NN-EUCLID Readme

EUCLID stands for Efficient Unsupervised Constitutive Law Identification and Discovery. Visit the project website to learn more. Within the scope of this project we developed NN-EUCLID:

NN-EUCLID is a deep-learning based framework to learn hidden material models using full-field displacement and global reaction force measurements. Below we give an overview of the framework: (a,b) Point-wise displacements and reaction forces are recorded for a hyperelastic specimen under quasi-static deformation. Using the point-wise displacements and a finite element mesh of the domain (c), continuous displacement and strain fields are obtained (d,e). An ensemble of physics-consistent ICNN-based constitutive models (f) map the strain fields to stress fields (evaluated at the quadrature point of each element) (g). The stress fields are used to compute the internal and external nodal forces (h,i).

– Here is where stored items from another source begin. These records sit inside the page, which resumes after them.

compound  method  remark  formation energy relative to the pure elements [eV/atom]
amorphous aluminum zirconium lanthanum oxynitride (Zr/(Al+Zr+La) = 0.33, La/(Al+Zr+La) = 0.33, N/(N+O) = 0.49)  ML-r²SCAN+rVV10  a learned potential made the glass  -2.51
amorphous Si87Ca13 oxynitride with 30% N  ML-r²SCAN+rVV10  a learned potential made the glass  -2.38
a-Al0.47Ta0.39Zr0.14O1.96  ML-r²SCAN+rVV10  a learned potential made the glass  -3.19
a-Si0.57La0.2Al0.17Ti0.06O1.81  ML-r²SCAN+rVV10  a learned potential made the glass  -3.20
amorphous Sn57Al30Ga7Zn6 oxide  ML-r²SCAN+rVV10  a learned potential made the glass  -2.14
Sn0.86W0.14 metallic glass  ML-r²SCAN+rVV10  a learned potential made the glass  0.25
Fe0.8Zr0.04B0.16 metallic glass  ML-r2SCAN meta-GGA  a learned potential made the glass  0.04
amorphous silicon calcium oxynitride (Ca/(Si+Ca) = 0.24, N/(N+O) = 0.2)  ML-r²SCAN+rVV10  a learned potential made the glass  -2.66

Based on the weak form of the conservation of linear momentum, the residual forces are minimized (j) — point-wise for the free degrees of freedom (h) and aggregated for the fixed degrees of freedom (under each set of Dirichlet constraint with a measured reaction force) (i). The optimization is carried out iteratively to train the parameters of the ICNN-based constitutive models (f).

The documentation consists of a file-wise explanation of the code. The code and the Finite Element data used to generate the results shown in the NN-EUCLID paper are available in the GitHub repository.